Problem details:
Print the listing exactly.
Segment Start: Supplied data
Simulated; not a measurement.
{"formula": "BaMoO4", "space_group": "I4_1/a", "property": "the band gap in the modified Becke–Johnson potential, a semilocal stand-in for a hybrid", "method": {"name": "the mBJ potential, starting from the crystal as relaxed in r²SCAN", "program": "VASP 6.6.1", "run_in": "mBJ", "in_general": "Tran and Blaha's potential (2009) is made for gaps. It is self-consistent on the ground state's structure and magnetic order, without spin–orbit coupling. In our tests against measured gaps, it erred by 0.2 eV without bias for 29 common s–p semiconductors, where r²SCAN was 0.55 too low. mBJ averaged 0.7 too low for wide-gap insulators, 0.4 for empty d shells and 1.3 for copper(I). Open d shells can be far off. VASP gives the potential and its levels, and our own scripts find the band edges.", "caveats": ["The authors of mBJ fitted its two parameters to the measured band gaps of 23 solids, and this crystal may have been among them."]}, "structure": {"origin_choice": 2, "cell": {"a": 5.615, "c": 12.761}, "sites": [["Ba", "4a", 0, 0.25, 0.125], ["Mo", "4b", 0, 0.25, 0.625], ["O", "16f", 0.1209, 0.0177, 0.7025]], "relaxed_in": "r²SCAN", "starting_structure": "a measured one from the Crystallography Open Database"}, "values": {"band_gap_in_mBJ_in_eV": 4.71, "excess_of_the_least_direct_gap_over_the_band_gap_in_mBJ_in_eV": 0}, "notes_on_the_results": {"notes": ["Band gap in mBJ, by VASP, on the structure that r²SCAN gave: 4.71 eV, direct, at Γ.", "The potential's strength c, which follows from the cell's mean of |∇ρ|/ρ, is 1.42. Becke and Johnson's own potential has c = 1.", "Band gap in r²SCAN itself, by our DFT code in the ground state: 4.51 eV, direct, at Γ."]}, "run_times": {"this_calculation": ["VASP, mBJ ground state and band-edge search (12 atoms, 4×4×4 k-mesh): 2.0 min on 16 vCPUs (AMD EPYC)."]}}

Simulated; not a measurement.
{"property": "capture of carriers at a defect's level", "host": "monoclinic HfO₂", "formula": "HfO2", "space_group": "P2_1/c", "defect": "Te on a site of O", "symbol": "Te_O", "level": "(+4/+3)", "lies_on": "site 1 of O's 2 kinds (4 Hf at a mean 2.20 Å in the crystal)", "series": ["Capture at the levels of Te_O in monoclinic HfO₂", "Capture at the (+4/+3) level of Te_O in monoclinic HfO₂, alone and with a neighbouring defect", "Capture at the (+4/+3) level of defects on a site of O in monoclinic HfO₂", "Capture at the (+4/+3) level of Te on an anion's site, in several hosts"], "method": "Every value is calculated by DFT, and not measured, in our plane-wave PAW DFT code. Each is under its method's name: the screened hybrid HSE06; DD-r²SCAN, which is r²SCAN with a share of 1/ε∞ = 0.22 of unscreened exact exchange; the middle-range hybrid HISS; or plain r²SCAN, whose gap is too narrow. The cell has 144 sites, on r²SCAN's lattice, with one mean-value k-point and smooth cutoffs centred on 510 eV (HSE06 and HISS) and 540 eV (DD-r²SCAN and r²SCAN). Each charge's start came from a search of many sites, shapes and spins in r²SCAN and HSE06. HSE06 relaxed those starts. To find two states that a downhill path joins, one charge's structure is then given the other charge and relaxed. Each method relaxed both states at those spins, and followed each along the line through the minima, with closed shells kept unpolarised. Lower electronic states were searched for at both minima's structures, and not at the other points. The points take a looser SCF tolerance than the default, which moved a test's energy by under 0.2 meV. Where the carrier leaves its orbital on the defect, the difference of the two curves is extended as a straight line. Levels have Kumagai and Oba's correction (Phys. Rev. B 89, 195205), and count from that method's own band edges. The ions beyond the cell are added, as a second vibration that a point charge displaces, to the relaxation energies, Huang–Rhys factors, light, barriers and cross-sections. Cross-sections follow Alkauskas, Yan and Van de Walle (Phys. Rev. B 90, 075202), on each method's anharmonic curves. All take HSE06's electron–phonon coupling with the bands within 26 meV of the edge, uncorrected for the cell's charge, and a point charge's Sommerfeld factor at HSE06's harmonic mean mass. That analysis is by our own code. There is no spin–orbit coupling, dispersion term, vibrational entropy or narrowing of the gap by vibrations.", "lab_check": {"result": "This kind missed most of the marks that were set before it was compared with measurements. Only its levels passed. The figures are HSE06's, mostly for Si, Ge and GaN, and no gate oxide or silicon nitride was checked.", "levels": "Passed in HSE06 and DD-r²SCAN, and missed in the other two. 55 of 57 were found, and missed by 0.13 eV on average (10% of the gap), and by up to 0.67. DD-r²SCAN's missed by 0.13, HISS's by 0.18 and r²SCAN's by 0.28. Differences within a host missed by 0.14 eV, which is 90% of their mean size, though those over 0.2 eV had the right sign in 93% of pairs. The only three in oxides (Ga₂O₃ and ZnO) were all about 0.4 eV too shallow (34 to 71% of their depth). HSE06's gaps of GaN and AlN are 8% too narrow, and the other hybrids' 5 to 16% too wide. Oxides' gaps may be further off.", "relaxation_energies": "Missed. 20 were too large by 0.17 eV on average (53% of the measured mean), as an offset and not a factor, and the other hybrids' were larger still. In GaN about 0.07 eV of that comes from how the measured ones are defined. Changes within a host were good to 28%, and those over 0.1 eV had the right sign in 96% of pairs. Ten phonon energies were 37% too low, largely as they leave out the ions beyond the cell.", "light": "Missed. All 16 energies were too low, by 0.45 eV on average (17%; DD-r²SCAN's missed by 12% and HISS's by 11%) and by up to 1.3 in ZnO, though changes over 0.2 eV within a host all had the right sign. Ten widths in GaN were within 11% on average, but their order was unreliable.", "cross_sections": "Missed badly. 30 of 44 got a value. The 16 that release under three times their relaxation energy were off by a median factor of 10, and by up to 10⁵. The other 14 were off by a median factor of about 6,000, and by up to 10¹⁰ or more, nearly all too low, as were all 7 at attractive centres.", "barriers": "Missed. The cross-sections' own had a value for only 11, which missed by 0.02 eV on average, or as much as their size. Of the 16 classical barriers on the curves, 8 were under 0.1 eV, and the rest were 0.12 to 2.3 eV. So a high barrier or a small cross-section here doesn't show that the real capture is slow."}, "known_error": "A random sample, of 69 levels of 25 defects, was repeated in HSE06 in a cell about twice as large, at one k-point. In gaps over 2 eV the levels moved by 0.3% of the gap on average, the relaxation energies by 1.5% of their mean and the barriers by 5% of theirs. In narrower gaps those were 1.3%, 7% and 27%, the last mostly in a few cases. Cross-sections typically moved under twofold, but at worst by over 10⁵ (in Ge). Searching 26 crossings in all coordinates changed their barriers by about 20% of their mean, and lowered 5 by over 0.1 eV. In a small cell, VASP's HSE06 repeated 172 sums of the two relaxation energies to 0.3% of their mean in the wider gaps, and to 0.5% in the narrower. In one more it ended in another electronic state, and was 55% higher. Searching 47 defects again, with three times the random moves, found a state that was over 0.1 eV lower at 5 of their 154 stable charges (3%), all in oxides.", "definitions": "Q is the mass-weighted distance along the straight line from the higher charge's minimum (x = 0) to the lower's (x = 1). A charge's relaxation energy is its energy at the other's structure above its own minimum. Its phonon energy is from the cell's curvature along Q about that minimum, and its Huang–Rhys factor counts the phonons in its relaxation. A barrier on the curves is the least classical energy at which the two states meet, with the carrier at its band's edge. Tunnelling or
Segment End: Supplied data
Written solution:
Simulated; not a measurement.
{"formula": "BaMoO4", "space_group": "I4_1/a", "property": "the band gap in the modified Becke–Johnson potential, a semilocal stand-in for a hybrid", "method": {"name": "the mBJ potential, starting from the crystal as relaxed in r²SCAN", "program": "VASP 6.6.1", "run_in": "mBJ", "in_general": "Tran and Blaha's potential (2009) is made for gaps. It is self-consistent on the ground state's structure and magnetic order, without spin–orbit coupling. In our tests against measured gaps, it erred by 0.2 eV without bias for 29 common s–p semiconductors, where r²SCAN was 0.55 too low. mBJ averaged 0.7 too low for wide-gap insulators, 0.4 for empty d shells and 1.3 for copper(I). Open d shells can be far off. VASP gives the potential and its levels, and our own scripts find the band edges.", "caveats": ["The authors of mBJ fitted its two parameters to the measured band gaps of 23 solids, and this crystal may have been among them."]}, "structure": {"origin_choice": 2, "cell": {"a": 5.615, "c": 12.761}, "sites": [["Ba", "4a", 0, 0.25, 0.125], ["Mo", "4b", 0, 0.25, 0.625], ["O", "16f", 0.1209, 0.0177, 0.7025]], "relaxed_in": "r²SCAN", "starting_structure": "a measured one from the Crystallography Open Database"}, "values": {"band_gap_in_mBJ_in_eV": 4.71, "excess_of_the_least_direct_gap_over_the_band_gap_in_mBJ_in_eV": 0}, "notes_on_the_results": {"notes": ["Band gap in mBJ, by VASP, on the structure that r²SCAN gave: 4.71 eV, direct, at Γ.", "The potential's strength c, which follows from the cell's mean of |∇ρ|/ρ, is 1.42. Becke and Johnson's own potential has c = 1.", "Band gap in r²SCAN itself, by our DFT code in the ground state: 4.51 eV, direct, at Γ."]}, "run_times": {"this_calculation": ["VASP, mBJ ground state and band-edge search (12 atoms, 4×4×4 k-mesh): 2.0 min on 16 vCPUs (AMD EPYC)."]}}

Simulated; not a measurement.
{"property": "capture of carriers at a defect's level", "host": "monoclinic HfO₂", "formula": "HfO2", "space_group": "P2_1/c", "defect": "Te on a site of O", "symbol": "Te_O", "level": "(+4/+3)", "lies_on": "site 1 of O's 2 kinds (4 Hf at a mean 2.20 Å in the crystal)", "series": ["Capture at the levels of Te_O in monoclinic HfO₂", "Capture at the (+4/+3) level of Te_O in monoclinic HfO₂, alone and with a neighbouring defect", "Capture at the (+4/+3) level of defects on a site of O in monoclinic HfO₂", "Capture at the (+4/+3) level of Te on an anion's site, in several hosts"], "method": "Every value is calculated by DFT, and not measured, in our plane-wave PAW DFT code. Each is under its method's name: the screened hybrid HSE06; DD-r²SCAN, which is r²SCAN with a share of 1/ε∞ = 0.22 of unscreened exact exchange; the middle-range hybrid HISS; or plain r²SCAN, whose gap is too narrow. The cell has 144 sites, on r²SCAN's lattice, with one mean-value k-point and smooth cutoffs centred on 510 eV (HSE06 and HISS) and 540 eV (DD-r²SCAN and r²SCAN). Each charge's start came from a search of many sites, shapes and spins in r²SCAN and HSE06. HSE06 relaxed those starts. To find two states that a downhill path joins, one charge's structure is then given the other charge and relaxed. Each method relaxed both states at those spins, and followed each along the line through the minima, with closed shells kept unpolarised. Lower electronic states were searched for at both minima's structures, and not at the other points. The points take a looser SCF tolerance than the default, which moved a test's energy by under 0.2 meV. Where the carrier leaves its orbital on the defect, the difference of the two curves is extended as a straight line. Levels have Kumagai and Oba's correction (Phys. Rev. B 89, 195205), and count from that method's own band edges. The ions beyond the cell are added, as a second vibration that a point charge displaces, to the relaxation energies, Huang–Rhys factors, light, barriers and cross-sections. Cross-sections follow Alkauskas, Yan and Van de Walle (Phys. Rev. B 90, 075202), on each method's anharmonic curves. All take HSE06's electron–phonon coupling with the bands within 26 meV of the edge, uncorrected for the cell's charge, and a point charge's Sommerfeld factor at HSE06's harmonic mean mass. That analysis is by our own code. There is no spin–orbit coupling, dispersion term, vibrational entropy or narrowing of the gap by vibrations.", "lab_check": {"result": "This kind missed most of the marks that were set before it was compared with measurements. Only its levels passed. The figures are HSE06's, mostly for Si, Ge and GaN, and no gate oxide or silicon nitride was checked.", "levels": "Passed in HSE06 and DD-r²SCAN, and missed in the other two. 55 of 57 were found, and missed by 0.13 eV on average (10% of the gap), and by up to 0.67. DD-r²SCAN's missed by 0.13, HISS's by 0.18 and r²SCAN's by 0.28. Differences within a host missed by 0.14 eV, which is 90% of their mean size, though those over 0.2 eV had the right sign in 93% of pairs. The only three in oxides (Ga₂O₃ and ZnO) were all about 0.4 eV too shallow (34 to 71% of their depth). HSE06's gaps of GaN and AlN are 8% too narrow, and the other hybrids' 5 to 16% too wide. Oxides' gaps may be further off.", "relaxation_energies": "Missed. 20 were too large by 0.17 eV on average (53% of the measured mean), as an offset and not a factor, and the other hybrids' were larger still. In GaN about 0.07 eV of that comes from how the measured ones are defined. Changes within a host were good to 28%, and those over 0.1 eV had the right sign in 96% of pairs. Ten phonon energies were 37% too low, largely as they leave out the ions beyond the cell.", "light": "Missed. All 16 energies were too low, by 0.45 eV on average (17%; DD-r²SCAN's missed by 12% and HISS's by 11%) and by up to 1.3 in ZnO, though changes over 0.2 eV within a host all had the right sign. Ten widths in GaN were within 11% on average, but their order was unreliable.", "cross_sections": "Missed badly. 30 of 44 got a value. The 16 that release under three times their relaxation energy were off by a median factor of 10, and by up to 10⁵. The other 14 were off by a median factor of about 6,000, and by up to 10¹⁰ or more, nearly all too low, as were all 7 at attractive centres.", "barriers": "Missed. The cross-sections' own had a value for only 11, which missed by 0.02 eV on average, or as much as their size. Of the 16 classical barriers on the curves, 8 were under 0.1 eV, and the rest were 0.12 to 2.3 eV. So a high barrier or a small cross-section here doesn't show that the real capture is slow."}, "known_error": "A random sample, of 69 levels of 25 defects, was repeated in HSE06 in a cell about twice as large, at one k-point. In gaps over 2 eV the levels moved by 0.3% of the gap on average, the relaxation energies by 1.5% of their mean and the barriers by 5% of theirs. In narrower gaps those were 1.3%, 7% and 27%, the last mostly in a few cases. Cross-sections typically moved under twofold, but at worst by over 10⁵ (in Ge). Searching 26 crossings in all coordinates changed their barriers by about 20% of their mean, and lowered 5 by over 0.1 eV. In a small cell, VASP's HSE06 repeated 172 sums of the two relaxation energies to 0.3% of their mean in the wider gaps, and to 0.5% in the narrower. In one more it ended in another electronic state, and was 55% higher. Searching 47 defects again, with three times the random moves, found a state that was over 0.1 eV lower at 5 of their 154 stable charges (3%), all in oxides.", "definitions": "Q is the mass-weighted distance along the straight line from the higher charge's minimum (x = 0) to the lower's (x = 1). A charge's relaxation energy is its energy at the other's structure above its own minimum. Its phonon energy is from the cell's curvature along Q about that minimum, and its Huang–Rhys factor counts the phonons in its relaxation. A barrier on the curves is the least classical energy at which the two states meet, with the carrier at its band's edge. Tunnelling or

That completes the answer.